The program's first students have reached their third and final year. They have traveled as far as Australia, Argentina and Afghanistan. Already they're racking up some remarkable footage and recognition.
Shier recently won the Michael Brinkman Emerging Filmmaker Award at the 2003 Jackson Hole Wildlife Film Festival. Student Tracy Graziano has received a $2,000 grant from the American Wildlife Research Foundation to pursue her dream of making a film about coyotes. And the program was recently featured in the Chronicle of Higher Education for offering a unique educational program.
The Brinkman award will provide Shier with four months' worth of equipment, worth about $100,000, to make a film about the Gobi bears of the Mongolian desert. He also plans to spend a month filming brown bears in Alaska's Katmai National Park.
Shier, 26, studied engineering at Marquette University in Wisconsin and was heading to a job with a Seattle computer firm after graduation. Then one day he spotted the Montana State natural history filmmaking program's eye-catching poster -- a snarling cougar with a roll of film flying out of its mouth. He said he is happy with his choice.

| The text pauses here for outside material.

settled, step by step, into any lower minimum that it reaches, with its charge kept, over less than 0.2 eV or before any hop. The film wasn't annealed about it. At −1 it's the ion N³⁻ at the chosen O's site, or within 2.5 Å of it. At 0 that N has one hole, and at +1 it's bonded to a neighbouring O, wherever the two then lie. A lone N with two holes, or one that is bonded to several O, wasn't searched. A single hole counts as trapped if two atoms have at least 0.45 of its spin in r²SCAN, by Hirshfeld's moments. r²SCAN tends to spread a hole, and to distort the film too little about it. It may find none where a hybrid would, and the hybrids' single points may bind one too weakly. That, or a missed form, would make the correlation energy U too low. A formation energy has the Fermi level at the same method's conduction edge, counts N from ½N₂ and O from ½O₂ at rest, and has Kumagai and Oba's correction for a charge's images. A level (q/q′) is the Fermi level at which those charges' lowest forms tie. Unless they say otherwise, levels are counted from the same method's conduction edge in the perfect cell, with its atoms at rest, so a positive one is in the band. The valence edge is that cell's highest filled level, and a level under it means that the holes would rather be in the band. Two charges' forms may lie at different places, and what is calculated from both then includes the energy of that move. A site that has no such form, as one that traps nothing, has no value. At 30 sites of ten such defects in three compositions, r²SCAN's search was repeated with up to twice the starts and other random shakes. Of their 55 forms, 51 kept their energy within 0.05 eV. The other four differed by 0.3 to 0.5 eV (20 to 35% of r²SCAN's mean gap), two each way, so a search can miss a lower form. In cells four times as large, relaxed again in r²SCAN at the lower cutoff and with no new search, 55 formation energies moved by 0.13 eV, and 39 levels by 0.12 (root mean squares; both about 9% of that gap). Those of charged added O, of two holes and of two trapped electrons moved by up to 0.5. At the same structures, 16 r²SCAN levels differed in VASP by 0.04 eV, and 47 formation energies by 0.08 (root mean squares; 3 and 6% of that gap). From each method's conduction edge, 27 two-electron levels of added O, and of N, F or Cl in an O's place, lay on average 0.60 eV higher in r²SCAN than in the RPA with G₀W₀'s edge, and 0.42 higher in HSE06 (20 and 14% of G₀W₀'s gap). DD-PBE0's and HISS's differed from the RPA's by 2 and 4% of it (root mean squares). No energy or level of this defect in an amorphous film was compared with a measurement, so those and their trends with composition are unchecked. In crystals, the enthalpies of making Zn₃N₂, GaN and InN from their metals' oxides and N₂, with O₂ given off, were compared with measured ones, at 298 K and with r²SCAN's harmonic modes. HSE06's were 8% too low (0.39 eV for each N; a root mean square), which misses our bar of 0.2 eV, DD-PBE0's 8%, r²SCAN's 6% and HISS's 3%. HSE06's changes between metals were off by 22% of the measured changes, within our bar of 50%. In crystalline ZnO and β-Ga₂O₃, the (0/−1) level's depth under the conduction edge was compared with measured optical thresholds. HSE06's was 45 and 14% too shallow (0.7 eV; a root mean square), which misses our bar of 0.3 eV, and its change between them was about 70% too large, which misses our bar of 50%. r²SCAN's was 72 and 28% too shallow, and DD-PBE0's and HISS's 27 to 30% in ZnO, but within 3% in Ga₂O₃. A threshold can overstate a level's depth, and Ga₂O₃'s was put down to this charge and site only by comparison with DFT. In ZnO, HSE06 puts most of the neutral form's hole on N, as is observed. HSE06's gap of amorphous InGaZnO₄ is 21% under measured ones, and DD-PBE0's and HISS's are 8 to 9% over."], "members": [{"member": "cell 1, site 120 (In2Zn2)", "note": "Its defect led to a lower form of the cell.", "r²SCAN": 5.18, "HSE06": 5.28, "DD-PBE0": 5.64, "HISS": 5.85, "HSE06, relaxed": 5.29}, {"member": "cell 1, site 154 (InGaZn2)", "r²SCAN": 4.85, "HSE06": 4.91, "DD-PBE0": 5.27, "HISS": 5.47, "HSE06, relaxed": 4.91}, {"member": "cell 2, site 145 (In2Ga)", "note": "One of its forms is shallow in r²SCAN.", "r²SCAN": 5.6, "HSE06": 5.54, "DD-PBE0": 5.89, "HISS": 6.05, "HSE06, relaxed": 5.59}, {"member": "cell 2, site 148 (In2GaZn)", "r²SCAN": 4.64, "HSE06": 4.39, "DD-PBE0": 4.74, "HISS": 4.75, "HSE06, relaxed": 4.46}, {"member": "cell 3, site 135 (In2Ga)", "r²SCAN": 4.64, "HSE06": 4.73, "DD-PBE0": 5.09, "HISS": 5.3, "HSE06, relaxed": 4.76}, {"member": "cell 3, site 82 (In3)", "r²SCAN": 6.24, "HSE06": 6.33, "DD-PBE0": 6.7, "HISS": 7.01, "HSE06, relaxed": 6.35}, {"member": "cell 4, site 139 (InGaZn2)", "r²SCAN": 4.86, "HSE06": 5.03, "DD-PBE0": 5.4, "HISS": 5.81, "HSE06, relaxed": 5.05}, {"member": "cell 4, site 73 (In2GaZn)", "r²SCAN": 5.25, "HSE06": 5.25, "DD-PBE0": 5.61, "HISS": 5.73, "HSE06, relaxed": 5.3}, {"member": "cell 5, site 82 (In3)", "r²SCAN": 4.89, "HSE06": 5.14, "DD-PBE0": 5.52, "HISS": 5.93, "HSE06, relaxed": 5.17}, {"member": "cell 5, site 86 (In4)", "r²SCAN": 5.78, "HSE06": 6.0, "DD-PBE0": 6.38, "HISS": 6.83}, {"member": "cell 6, site 148 (InZn2)", "r²SCAN": 5.27, "HSE06": 5.45, "DD-PBE0": 5.82, "HISS": 6.15, "HSE06, relaxed": 5.46}, {"member": "cell 6, site 90 (In3)", "note": "Its defect led to a lower form of the cell.", "r²SCAN": 5.33, "HSE06": 5.43, "DD-PBE0": 5.81, "HISS": 6.2, "HSE06, relaxed": 5.43}, {"member": "cell 7, site 103 (In4)", "r²SCAN": 5.3, "HSE06": 5.36, "DD-PBE0": 5.73, "HISS": 6.07, "HSE06, relaxed": 5.33}, {"member": "cell 7, site 147 (In3Ga)", "r²SCAN": 4.65, "HSE06": 4.67, "DD-PBE0": 5.03, "HISS": 5.22, "HSE06, relaxed": 4.75}], "agreement": {"margin": 0.05, "all methods": {"on_each_member's_sign": {"agree": 14, "disagree": 0}, "on_each_pair's_order": {"agree": 71, "disagree": 6, "too_close_to_tell": 14}}, "HSE06 against r²SCAN": {"on_each_member's_sign": {"agree": 14, "disagree": 0}, "on_each_pair's_order": {"agree": 79, "disagree": 0, "too_close_to_tell": 12}, "mean_difference": 0.0736, "mean_absolute_difference_as_percent_of_the_mean_size": 2.3, "mean_absolute_difference_in_changes_between_members_as_percent_of_their_mean_size": 25.8}, "DD-PBE0 against r²SCAN": {"on_each_member's_sign": {"agree": 14, "disagree": 0}, "on_each_pair's_order": {"agree": 79, "disagree": 0, "too_close_to_tell": 12}, "mean_difference": 0.439, "mean_absolute_difference_as_percent_of_the_mean_size": 8.5, "mean_absolute_difference_in_changes_between_members_as_percent_of_their_mean_size": 27.8}, "HISS against r²SCAN": {"on_each_member's_sign": {"agree": 14, "disagree": 0}, "on_each_pair's_order": {"agree": 72, "disagree": 6, "too_close_to_tell": 13}, "mean_difference": 0.706, "mean_absolute_difference_as_percent_of_the_mean_size": 13.6, "mean_absolute_difference_in_changes_between_members_as_percent_of_their_mean_size": 55.1}, "HSE06, relaxed against r²SCAN": {"on_each_member's_sign": {"agree": 13, "disagree": 0}, "on_each_pair's_order": {"agree": 65, "disagree": 0, "too_close_to_tell": 13}, "mean_difference": 0.0885, "mean_absolute_difference_as_percent_of_the_mean_size": 2.3, "mean_absolute_difference_in_changes_between_members_as_percent_of_their_mean_size": 24.0}}}, {"quantity": "the formation energy at charge 0, in eV", "methods_and_checks": ["Plane-wave PAW DFT in our DFT code, in periodic amorphous cells of about 72 metal atoms that a learned potential quenched and r²SCAN relaxed. r²SCAN found the structures, and the hybrids are single points there. DD-PBE0 has 1/ε∞ of exact exchange, and HISS is a double range-separated hybrid. Each site is an O that was chosen at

"I remember being in Yellowstone. I thought, 'Holy cow, I could work 24 hours straight and it wouldn't feel like working.' "
He is passionate about filmmaking for other reasons as well.
"Of all the arts, film can incite the most emotion," he said. "If you want to effect change in people's perceptions of the environment, you've got to affect their hearts."
A longtime filmmaker himself, program director Ronald Tobias has made 15 hours of science and natural history films for the Discovery Channel. He has traveled to remote jungles and mountain wilderness to make films about mountain lions, wolverines, wolves and the Amazon's piranhas and anaconda snakes.
It was over $6 beers in a bar in Sweden that the idea for an innovative filmmaking program first bubbled up. Tobias recalled a colleague saying that the people who make films about science and nature really ought to have a background in science and nature.
"It's no secret there's a gulf of incomprehension between scientists and filmmakers," Tobias said.
Filmmakers have resisted working closely with scientists, partly out of fear the scientists will meddle. So filmmakers tend to show up with a camera, grab a quick talking-head shot and leave to finish their film, often inserting conclusions that the scientist would never have made. The scientist feels misquoted and misrepresented and that his reputation is in danger.
"Too many filmmakers made enemies in the past," Tobias said.
He pitched the idea of a program that would train scientists to be filmmakers. "I said the magic words: 'This would be the first in the world.' "
Students who apply have to have a degree in science, engineering or technology, or at least a minor in the sciences. The program gets so many applications, it accepts only one student in five.
By the second year, each student must make a professional-quality film that will be broadcast on TV, used in a museum or in some other significant way. And the student has to raise the money to pay for it.
In the third year, students have complete creative control to make the films they want to make.